Tuesday, September 7, 2010

A Master Storyteller Tells a Wonderful Tale




Have you ever encountered a writer and become so enchanted with his books that you couldn't get enough of them? I have, and Brazilian novelist Jorge Amado is one of them.

Translated into some 49 languages, several of his novels were made into film (“Dona Flor and Her Two Husbands”, “Gabriela” and “Tieta”, all of which I've seen). Gabriela (1958), The Two Deaths of Quincas Wateryell (1959), Home Is the Sailor (1961), Shepherds of the Night (1964), Dona Flor and Her Two Husbands (1966), Tent of Miracles (1969), Tereza Batista: Home from the Wars (1972), Tieta, the Goat Girl (1977), Pen, Sword and Camisole (1979), Showdown (1984) and The War of the Saints (1988), I owned, read and re-read every one of them. All of them deal largely with the lives of the poor urban black and mulatto communities of Bahia State, where he grew up. As a story teller, I considered him a Brazilian Charles Dickens, and still do.

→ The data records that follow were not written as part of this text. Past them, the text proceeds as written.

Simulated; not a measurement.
{"formula": "Ta3Cr8In", "space_group": "P3m1", "property": "plasma frequency and Fermi velocity", "method": {"name": "r²SCAN", "program": "The DFT code and BoltzTraP2 26.3.1", "known_error": "In our tests on 28 metals, its plasma frequencies missed the measured ones by 13% in the median and were mostly too high, most of all in the magnets Fe and FeSn, at 1.7 and 2.6 times the measured."}, "notes": ["BoltzTraP2 interpolated the bands from 348 irreducible k-points. The sums over the Fermi surface are at 300 K, without spin–orbit coupling. The plasma frequency is Drude's, unscreened. All electrons are taken to have one mean free path λ, which isn't calculated. Correlations that make electrons heavier are left out.", "The remaining notes are on the crystal's structure and ground state.", "r²SCAN puts the magnetic metals Cr, Fe and Co too low in energy beside many of their compounds, so one that has been made can seem unstable, most of all where that element is among its competing phases."], "values": {"plasma_frequency_eV": 2.72, "rms_fermi_velocity_1e5_m_per_s": 2.7, "resistivity_times_mean_free_path_1e-16_ohm_m2": 19.5, "lowest_plasma_frequency_eV": 2.28, "highest_plasma_frequency_eV": 2.92, "resistivity_times_mean_free_path_along_best_axis_1e-16_ohm_m2": 17.9, "resistivity_times_mean_free_path_along_worst_axis_1e-16_ohm_m2": 23.5}, "structure": {"cell": {"a": 4.874, "c": 8.023}, "sites": [["Ta", "1a", 0, 0, 0], ["Ta", "1a", 0, 0, 0.3756], ["Ta", "1b", "1/3", "2/3", 0.4955], ["Cr", "1c", "2/3", "1/3", 0.4378], ["Cr", "1c", "2/3", "1/3", 0.9391], ["Cr", "3d", 0.4969, 0.5031, 0.1893], ["Cr", "3d", 0.8358, 0.1642, 0.6842], ["In", "1b", "1/3", "2/3", 0.8728]], "relaxed_in": "r²SCAN", "starting_structure": "a guess, made by putting other elements into a known structure and scaling its cell"}, "ground_state": {"method": "r²SCAN", "program": "dft", "energy_above_hull_meV_per_atom": 163, "magnetic_order": "none"}, "notes_on_the_results": {"notes": ["The plasma frequency is 2.92 eV in the ab plane and 2.28 along c, with a root mean square of 2.72. On their own k-mesh, these sums have 0.53 states per eV and atom at the Fermi level.", "The resistivity times λ is 17.9 × 10⁻¹⁶ Ω m² in the ab plane and 23.5 along c, with a harmonic mean of 19.5."]}, "run_times": {"this_property": ["r²SCAN single point with band energies (12 atoms, 320 k-points, bands at 54 k-points): 31 s on 4 vCPUs (AMD EPYC).", "r²SCAN single point with band energies, 4 runs (12 atoms, 320 k-points): from 17 s (bands at 161 k-points) to 37 s (bands at 320 k-points) on 16 vCPUs (AMD EPYC), summing to 1.9 min.", "BoltzTraP2, band interpolation and Boltzmann transport, 3 runs (12 atoms, 10 bands): from 4 s (54 irreducible k-points) to 4 s (348 irreducible k-points) on 4 vCPUs (AMD EPYC), summing to 12 s.", "Together these used 34 vCPU-minutes."]}}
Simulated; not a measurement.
{"formula": "TaIrTe4", "space_group": "Pmn2_1", "property": "Bader charges", "method": {"name": "r²SCAN+rVV10, with Bader's analysis of the density", "program": "our DFT code", "known_error": "In our tests on over 100 crystals, our DFT code's and VASP's mean charges of an element differed by 0.01 e in the median, and by about 0.3 e at most, in perchlorates, where our DFT code's match a calculation with all the electrons."}, "notes": ["Sites are numbered by element in the order of the structure's list, and are given only where an element's atoms differ by 0.05 e or more.", "A Bader charge is not an oxidation state: in a salt it's usually smaller, and in an alloy it also counts how the atoms share the space.", "Our own script averages the atoms' charges, and gives any maximum of the density on a bond between two like atoms of a non-metal or metalloid to those atoms.", "Electrons between the atoms, as in an electride, count as an atom's unless the density has a maximum there.", "The values leave out spin–orbit coupling."], "caution": "The crystal's structure or ground state is in some doubt; see the notes after the results.", "structure": {"cell": {"a": 3.805, "b": 12.533, "c": 13.454}, "sites": [["Ir", "2a", 0, 0.0349, 0], ["Ir", "2a", 0, 0.2537, 0.4928], ["Ta", "2a", 0, 0.5543, 0.0045], ["Ta", "2a", 0, 0.7699, 0.4914], ["Te", "2a", 0, 0.0644, 0.398], ["Te", "2a", 0, 0.1773, 0.8506], ["Te", "2a", 0, 0.3489, 0.1055], ["Te", "2a", 0, 0.3936, 0.6454], ["Te", "2a", 0, 0.5649, 0.3923], ["Te", "2a", 0, 0.694, 0.857], ["Te", "2a", 0, 0.8459, 0.0943], ["Te", "2a", 0, 0.9134, 0.6358]], "relaxed_in": "r²SCAN+rVV10", "starting_structure": "a calculated one from the Materials Project"}, "values": {"mean_charges_e": {"Ir": -0.53, "Ta": 1.43, "Te": -0.22}, "charges_of_unlike_sites_e": {"Te1": 0.25, "Te2": -0.39, "Te3": -0.62, "Te4": -0.37, "Te5": -0.62, "Te6": -0.13, "Te7": 0.26, "Te8": -0.16}, "mean_basin_volumes_Å3": {"Ir": 19.4, "Ta": 14.9, "Te": 31.5}}, "ground_state": {"method": "r²SCAN+rVV10", "program": "our DFT code", "energy_above_hull_meV_per_atom": 0, "magnetic_order": "none"}, "notes_on_the_results": {"notes": ["The remaining notes are on the crystal's structure and ground state.", "The ground state's bands, in r²SCAN+rVV10, touch or overlap only slightly, and that functional can close a real gap."]}, "run_times": {"this_property": ["Our DFT code, r²SCAN+rVV10 single point with Bader charges (24 atoms, 144 k-points): 80 s on 16 vCPUs (AMD EPYC)."]}}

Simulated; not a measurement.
{"formula": "Be2GeSiN4", "space_group": "I-4", "property": "effective masses", "method": {"name": "r²SCAN without spin–orbit coupling or phonons, as the bare bands' conductivity masses, averaged over each edge's carriers at 300 K", "program": "The DFT code and BoltzTraP2 26.3.1", "known_error": "In our tests against HSE06 with spin–orbit coupling, r²SCAN's mean masses were 8% off for the electrons of 12 semiconductors and 13% off for the holes of nine, which were mostly too light."}, "notes": ["A carrier's mass is the harmonic mean over directions.", "The distance to the next band is the least at one k-point, among the states within 0.1 eV of the edge.", "Coordinates of k are in the reciprocal axes of the conventional cell.", "The remaining notes are on the crystal's structure and ground state.", "The gap in r²SCAN is typically 20 to 30% too narrow, by our tests."], "values": {"electron_mass_mₑ": 0.39, "electron_masses_by_direction_mₑ": {"in the ab plane": 0.45, "along c": 0.31}, "electron_density_of_states_mass_mₑ": 0.65, "effective_density_of_conduction_states_at_300_K_per_cm3": 1.3e+19, "conduction_bottom_at": "zone-boundary point k = (0, 0, 1)", "distance_to_the_next_conduction_band_eV": 0.0, "hole_mass_mₑ": 0.93, "hole_masses_by_direction_mₑ": {"in the ab plane": 0.87, "along c": 1.1}, "hole_density_of_states_mass_mₑ": 2.7, "effective_density_of_valence_states_at_300_K_per_cm3": 1.1e+20, "valence_top_at": "Γ", "distance_to_the_next_valence_band_eV": 0.0}, "structure": {"cell": {"a": 4.115, "c": 8.267}, "sites": [["Be", "2a", 0, 0, 0], ["Be", "2c", 0, 0.5, 0.25], ["Ge", "2b", 0, 0, 0.5], ["Si", "2d", 0, 0.5, 0.75], ["N", "8g", 0.2377, 0.2441, 0.8704]], "relaxed_in": "r²SCAN", "starting_structure": "a calculated one from the Open Quantum Materials Database"}, "ground_state": {"method": "r²SCAN", "program": "dft", "energy_above_hull_meV_per_atom": 7, "magnetic_order": "none"}, "notes_on_the_results": {"notes": ["Two bands meet at the conduction bottom.", "Two bands meet at the valence top."]}, "run_times": {"this_property": ["r²SCAN single point with band energies, 5 runs (8 atoms, 128 k-points): from 6 s (bands at 118 k-points) to 26 s (bands at 320 k-points) on 4 vCPUs, summing to 89 s.", "BoltzTraP2, band interpolation and Boltzmann transport (8 atoms, 5 bands, 638 irreducible k-points): 9 s on 4 vCPUs (Intel Xeon).", "Together these used 6.5 vCPU-minutes."]}}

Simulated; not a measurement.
{"formula": "TiO2", "space_group": "P4_2/mnm", "property": "relaxed structure and ground state", "method": {"name": "vdW-DF2", "program": "VASP 6.6.1", "in_general": "The crystal is relaxed with density functional theory in VASP, a plane-wave PAW code, using vdW-DF2, a nonlocal van der Waals functional, with spin. DFT starts from a learned potential's guess (PET-MAD or PET-OMat) where that lies near the starting structure, and from the starting structure too where the guess goes far. A few collinear magnetic orders are tried wherever a moment survives, and the relaxation keeps the starting symmetry unless such an order lowers it. All this is at 0 K, for perfectly ordered crystals, without zero-point energy, spin–orbit coupling or a Hubbard U. VASP gives the energies, forces and stresses, and our own optimiser moves the atoms and the cell, with the stress corrected for the finite cutoff."}, "structure": {"cell": {"a": 4.699, "c": 3.01}, "sites": [["Ti", "2a", 0, 0, 0], ["O", "4f", 0.305, 0.305, 0]], "relaxed_in": "vdW-DF2", "starting_structure": "a measured one from the Crystallography Open Database", "before_relaxation": {"space_group": "P4_2/mnm", "cell": {"a": 4.592, "c": 2.957}, "sites": [["Ti", "2a", 0, 0, 0], ["O", "4f", 0.305, 0.305, 0]]}}, "values": {"volume_Å3_per_atom": 11.07, "density_g_per_cm3": 3.99, "formation_energy_eV_per_atom": -3.358, "band_gap_eV": 1.73, "least_direct_gap_eV": 1.73, "magnetic_order": "none"}, "measured": ["Measured at 300 K: a = 4.592 Å and c = 2.957 Å (Swope et al., American Mineralogist 80, 448, 1995; COD 9001681). The relaxed volume is 6.6% larger. In the measured cell, the relaxed fractional coordinates put every atom within 0.01 Å of its measured place."], "notes_on_the_results": {"notes": ["Relaxed TiO₂: space group P4_2/mnm, 6 atoms in the primitive cell, 11.07 Å³ per atom, 3.99 g/cm³", "Neighbours: Ti has 6 O (4 at 1.99 and 2 at 2.03 Å) [TiO₆ octahedron, angles 81 to 99°]. O has 3 Ti (2 at 1.99 and 1 at 2.03 Å). The shortest Ti–Ti distance is 3.01 Å.", "Formation energy: −3.358 eV per atom, from hcp Ti (space group P6_3/mmc) and O₂ molecules.", "Magnetism: no moments survive from a start with parallel spins.", "Band gap (vdW-DF2): 1.73 eV, direct, at Γ."]}, "run_times": {"this_calculation": ["VASP, vdW-DF2 single point, 2 runs (6 atoms): 32 s (300 k-points) and 41 s (72 k-points, spin-polarised, light settings) on 16 vCPUs (AMD EPYC).", "The learned potential PET-OMat, finite-difference Hessian to precondition DFT's relaxation (6 atoms): 9 s on 4 vCPUs (AMD EPYC).", "VASP, vdW-DF2 relaxation (6 atoms, 72 k-points, 4 steps): 53 s on 16 vCPUs (Intel Xeon).", "VASP, vdW-DF2 single point with band energies (6 atoms, 128 k-points, bands at 139 k-points): 42 s on 16 vCPUs (AMD EPYC).", "Together these used 45 vCPU-minutes."]}}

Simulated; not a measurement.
{"formula": "CaCu3Zn2", "space_group": "Cmcm", "property": "plasma frequency and Fermi velocity", "method": {"name": "r²SCAN", "program": "The DFT code and BoltzTraP2 26.3.1", "known_error": "In our tests on 28 metals, its plasma frequencies missed the measured ones by 13% in the median and were mostly too high, most of all in the magnets Fe and FeSn, at 1.7 and 2.6 times the measured."}, "notes": ["BoltzTraP2 interpolated the bands from 3287 irreducible k-points. The sums over the Fermi surface are at 300 K, without spin–orbit coupling. The plasma frequency is Drude's, unscreened. All electrons are taken to have one mean free path λ, which isn't calculated. Correlations that make electrons heavier are left out."], "caution": "The crystal's structure or ground state is in some doubt; see the notes after the results.", "values": {"plasma_frequency_eV": 4.99, "rms_fermi_velocity_1e5_m_per_s": 6.25, "resistivity_times_mean_free_path_1e-16_ohm_m2": 13.4, "lowest_plasma_frequency_eV": 3.73, "highest_plasma_frequency_eV": 5.55, "resistivity_times_mean_free_path_along_best_axis_1e-16_ohm_m2": 11.0, "resistivity_times_mean_free_path_along_worst_axis_1e-16_ohm_m2": 22.5}, "structure": {"cell": {"a": 9.597, "b": 8.265, "c": 4.97}, "sites": [["Ca", "4c", 0, 0.1902, 0.25], ["Cu", "4c", 0, 0.5664, 0.25], ["Cu", "8g", 0.1925, 0.7622, 0.25], ["Zn", "8e", 0.2775, 0, 0]], "relaxed_in": "r²SCAN", "starting_structure": "a calculated one from the Alexandria database"}, "ground_state": {"method": "r²SCAN", "program": "dft", "energy_above_hull_meV_per_atom": 43, "magnetic_order": "none"}, "notes_on_the_results": {"notes": ["The plasma frequency is 5.55 eV along c, 5.48 along b and 3.73 along a, with a root mean square of 4.99. On their own k-mesh, these sums have 0.40 states per eV and atom at the Fermi level.", "The resistivity times λ is 11.0 × 10⁻¹⁶ Ω m² along c, 11.3 along b and 22.5 along a, with a harmonic mean of 13.4.", "The remaining notes are on the crystal's structure and ground state.", "Another structure of this formula, one from Alexandria in space group P6/mmm, lies 43 meV per atom below the crystal."]}, "run_times": {"this_property": ["r²SCAN single point with band energies, 13 runs (12 atoms, 224 k-points): from 12 s (bands at 468 k-points) to 45 s (bands at 822 k-points) on 16 vCPUs, summing to 5.7 min.", "BoltzTraP2, band interpolation and Boltzmann transport, 4 runs (12 atoms, 6 bands): from 4 s (75 irreducible k-points) to 13 s (1,215 irreducible k-points) on 4 vCPUs (AMD EPYC), summing to 29 s.", "BoltzTraP2, band interpolation and Boltzmann transport (12 atoms, 6 bands, 3,287 irreducible k-points): 38 s on 32 vCPUs (Intel Xeon).", "Together these used 1.9 vCPU-hours."]}}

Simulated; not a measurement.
{"formula": "K2NaCoF6", "space_group": "Immm", "property": "electric field gradients and quadrupole couplings", "method": {"name": "r²SCAN+U (U = 2.3 eV on Co)", "program": "dft", "known_error": "In our tests on 74 crystals, none a known magnet or with a U, 83 quadrupole couplings lay typically 10% from the measured ones, but small ones can be far off, and in four salts with nearly degenerate d orbitals Fe's Mössbauer splittings were mostly 1.6 to 3 times too large."}, "notes": ["The gradients are for atoms at rest. Vzz is the tensor's principal value of largest size. A coupling is the size of eQVzz/h, for the isotope's tabulated quadrupole moment Q (Stone, IAEA, INDC(NDS)-0833, 2021). A site's number counts its element's sites in the structure's order.", "The gradients are those of the magnetic state, whose order, uneven filling of the orbitals or slight distortion can give a site a gradient or an asymmetry that the structure's symmetry forbids. Where it makes a site's atoms differ, the largest is given. An NQR line leaves out the hyperfine field of that order, which would split it.", "The remaining notes are on the crystal's structure and ground state.", "In our tests on five chlorides and bromides, the gap in r²SCAN with a U was up to 1.5 eV too narrow. We have tested no fluoride, whose gap may be several eV too narrow.", "r²SCAN+U can choose the wrong magnetic order, or give one to a crystal that really has none.", "With a U, an order of the d orbitals can distort a crystal far more than it really does."], "caution": "The crystal's structure or ground state is in some doubt; see the notes after the results.", "values": {"sites": {"K": {"Vzz_1e21_V_per_m2": -0.24, "asymmetry": 0.61, "isotope": "39K", "quadrupole_coupling_size_MHz": 0.357, "highest_NQR_line_MHz": 0.189}, "Na": {"Vzz_1e21_V_per_m2": -0.117, "asymmetry": 0.14, "Vzz_axis": "along c (towards a neighbouring F)", "isotope": "23Na", "quadrupole_coupling_size_MHz": 0.293, "highest_NQR_line_MHz": 0.147}, "Co": {"Vzz_1e21_V_per_m2": 23.7, "asymmetry": 0.08, "isotope": "59Co", "quadrupole_coupling_size_MHz": 240, "highest_NQR_line_MHz": 51.4}, "F1": {"Vzz_1e21_V_per_m2": 6.98, "asymmetry": 0.34}, "F2": {"Vzz_1e21_V_per_m2": 7.29, "asymmetry": 0.17}}}, "structure": {"cell": {"a": 5.777, "b": 5.849, "c": 8.296}, "sites": [["K", "4i", 0, 0, 0.2501], ["Na", "2b", 0, 0.5, 0.5], ["Co", "2d", 0.5, 0, 0.5], ["F", "4j", 0.5, 0, 0.2664], ["F", "8n", 0.2294, 0.2667, 0]], "relaxed_in": "r²SCAN+U (U = 2.3 eV on Co)", "starting_structure": "a calculated one from the Materials Project"}, "ground_state": {"method": "r²SCAN+U", "program": "dft", "energy_above_hull_meV_per_atom": 0, "magnetic_order": "antiferromagnetic"}, "notes_on_the_results": {"notes": ["The remaining notes are on the crystal's structure and ground state.", "The crystal's relaxation began in space group Fm-3m with 10 atoms in the primitive cell, and didn't keep that symmetry.", "The electrons with a U may settle in several states, and this is the lowest that a search found in this cell."]}, "run_times": {"this_property": ["r²SCAN+U single point with electric field gradients (20 atoms, 150 k-points, spin-polarised): 32 s on 16 vCPUs (Intel Xeon)."]}}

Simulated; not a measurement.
{"formula": "K2Be(C2O4)2", "space_group": "Pnma", "property": "band gap", "method": {"name": "HSE06, without phonons or spin–orbit coupling, but for the values that name the coupling", "program": "dft", "known_error": "In our tests on crystals other than halides to which it gave 4 to 6 eV, HSE06 missed 14 measured band gaps by 0.4 eV on average, nearly always too narrow, and 28 edges of absorption by as much, either way."}, "values": {"band_gap_eV": 5.29, "gap_type": "direct", "valence_top_at": "Γ", "conduction_bottom_at": "Γ", "least_direct_gap_eV": 5.29, "band_gap_with_spin_orbit_eV": 5.29}, "structure": {"cell": {"a": 13.329, "b": 8.903, "c": 6.63}, "sites": [["K", "8d", 0.1044, 0.0019, 0.1887], ["Be", "4c", 0.2443, 0.25, 0.9221], ["C", "4c", 0.0907, 0.25, 0.7373], ["C", "4c", 0.1801, 0.25, 0.5863], ["C", "8d", 0.1436, 0.6627, 0.6775], ["O", "4c", 0.0032, 0.25, 0.6817], ["O", "4c", 0.1224, 0.25, 0.9217], ["O", "4c", 0.1681, 0.25, 0.4034], ["O", "4c", 0.2649, 0.25, 0.6807], ["O", "8d", 0.092, 0.5878, 0.7918], ["O", "8d", 0.2037, 0.6106, 0.5407]], "relaxed_in": "r²SCAN", "starting_structure": "a measured one from the Crystallography Open Database"}, "ground_state": {"method": "r²SCAN", "program": "dft", "energy_above_hull_meV_per_atom": 51, "band_gap_eV": 3.95, "magnetic_order": "none"}, "notes_on_the_results": {"notes": ["Spin–orbit coupling doesn't change the gap in r²SCAN on this structure, and so is taken not to change HSE06's."]}, "run_times": {"this_property": ["HSE06 single point with band energies (60 atoms, 8 k-points, bands at 4 k-points): 35 s on 32 vCPUs (AMD EPYC).", "r²SCAN+SOC single point with band energies (60 atoms, 12 k-points, with a search for the band edges over many further k-points): 39 s on 16 vCPUs (AMD EPYC).", "Together these used 29 vCPU-minutes.", "Of these, the runs added for a study of the band edges with spin–orbit coupling (methods run: r²SCAN+SOC) used 10 vCPU-minutes.", "A calculation may also rest on runs that weren't added for it."]}}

When I first read "Tent of Miracles" in the early 1970s, I fell in love with it. Of all of Jorge Amado's novels I have read, this is probably my favorite. I say "probably", because it's hard to pick a favorite out of so many fine works. Reading it again after more than thirty years, I am pulled in all over again to the streets of Salvador, Bahia, following the mulatto Pedro Archanjo in his rambles, his conversations, his love affairs and his obsession with telling the story of his people in four books published by friend and "brother", the miracle painter Lidio CorrĂ³.

"Tent of Miracles" is about Bahia's African and mestizo people, their rich culture, their poverty, and their struggle against the racism, with Pedro as their advocate and champion. It's also about his "rediscovery" by the North American Nobel Prize winner and scholar, James D. Levenson, whose attention makes Archanjo the focus of a major "cultural event" that celebrates the 100th anniversary of his birth. The celebration turns out to be a monumental farce in which Pedro Archanjo's memory is laundered and turned into a commercial icon. In 1969 he's still too uncomfortable to the political powers to leave him as he was in "real life", a "donnadie" (Mr. Nobody), a self-educated man of the people whose life ended at age 75 when he died of a heart attack on the way to the room an old friend had given him in a brothel.

It's too bad Amado has been largely forgotten by North American readers; he is far too good for that. It wasn't too long ago that I could find him on the shelves of Barnes & Noble and all of his books on Amazon. Amado, who died in 2001 (he was born in 1912), is one of America's foremost writers. For me, rereading him is like getting together with old friends and taking up where we left off the last time we met. I know exactly what neighborhood I am in, where we're going next, and who we'll meet. I can hear the talk and the laughter, smell the smells of the street and the food, and hear the singing and the sounds of the guitar, berimbau and drum.

If you haven't read "Tent of Miracles", buy a copy and read it. The New York Times called it "a most enjoyable romp", which is like calling a drop-dead beauty "a nice-looking gal": way, way too insipid to fit the reality.

My hat is off to the University of Wisconsin Press for bringing this book out in this fine paperback edition. It sure has set me on fire again!